**Problem details:**
According to the blog passage about dinner in a canyon, what kind of birds were on the land along with the frogs and muskrats?

**Document section:**
[Start of Attachment]

Last night we had dinner with an older couple (yes, older than I am), people of very limited means, who somehow own a piece of land way up in a canyon with a long pond and a roaring stream. There were FROGS croaking as the sun went down, muskrats swimming to and fro, and a pair of wild ducks, I kid you not, all this in a freaking desert with snow-capped mountains in the distance. I haven’t heard frogs — pond frogs, not tree frogs — for years, maybe decades. It stirred something very deep inside me that I was meant to feel. By that I mean that the experience was so strong, I took it as a message.

[End of Attachment]

**Supplied data:**
[Start of Attachment]

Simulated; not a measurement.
{"formula": "ThMgPd2Ge2", "space_group": "P-3m1", "property": "plasma frequency and Fermi velocity", "method": {"name": "r²SCAN", "program": "The DFT code and BoltzTraP2 26.3.1", "known_error": "In our tests on 28 metals, its plasma frequencies missed the measured ones by 13% in the median and were mostly too high, most of all in the magnets Fe and FeSn, at 1.7 and 2.6 times the measured."}, "notes": ["BoltzTraP2 interpolated the bands from 238 irreducible k-points. The sums over the Fermi surface are at 300 K, without spin–orbit coupling. The plasma frequency is Drude's, unscreened. All electrons are taken to have one mean free path λ, which isn't calculated. Correlations that make electrons heavier are left out."], "values": {"plasma_frequency_eV": 4.76, "rms_fermi_velocity_1e5_m_per_s": 5.64, "resistivity_times_mean_free_path_1e-16_ohm_m2": 13.3, "lowest_plasma_frequency_eV": 4.75, "highest_plasma_frequency_eV": 4.76, "resistivity_times_mean_free_path_along_best_axis_1e-16_ohm_m2": 13.3, "resistivity_times_mean_free_path_along_worst_axis_1e-16_ohm_m2": 13.3}, "structure": {"cell": {"a": 4.337, "c": 6.96}, "sites": [["Th", "1a", 0, 0, 0], ["Mg", "1b", 0, 0, 0.5], ["Pd", "2d", "1/3", "2/3", 0.3242], ["Ge", "2d", "1/3", "2/3", 0.7301]], "relaxed_in": "r²SCAN", "starting_structure": "a calculated one from the Alexandria database"}, "ground_state": {"method": "r²SCAN", "program": "dft", "energy_above_hull_meV_per_atom": 0, "magnetic_order": "none"}, "notes_on_the_results": {"notes": ["The plasma frequency is 4.76 eV in the ab plane and 4.75 along c, with a root mean square of 4.76. On their own k-mesh, these sums have 0.52 states per eV and atom at the Fermi level."]}, "run_times": {"this_property": ["r²SCAN single point with band energies, 2 runs (6 atoms, 450 k-points): 6 s (bands at 82 k-points) and 9 s (bands at 238 k-points) on 4 vCPUs (AMD EPYC).", "r²SCAN single point with band energies (6 atoms, 450 k-points, bands at 320 k-points): 10 s on 16 vCPUs (Intel Xeon).", "BoltzTraP2, band interpolation and Boltzmann transport, 2 runs (6 atoms, 5 bands): 5 s (82 irreducible k-points) and 6 s (238 irreducible k-points) on 4 vCPUs (Intel Xeon).", "Together these used 4.4 vCPU-minutes."]}}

[End of Attachment]

**Solution:**
A pair of wild ducks.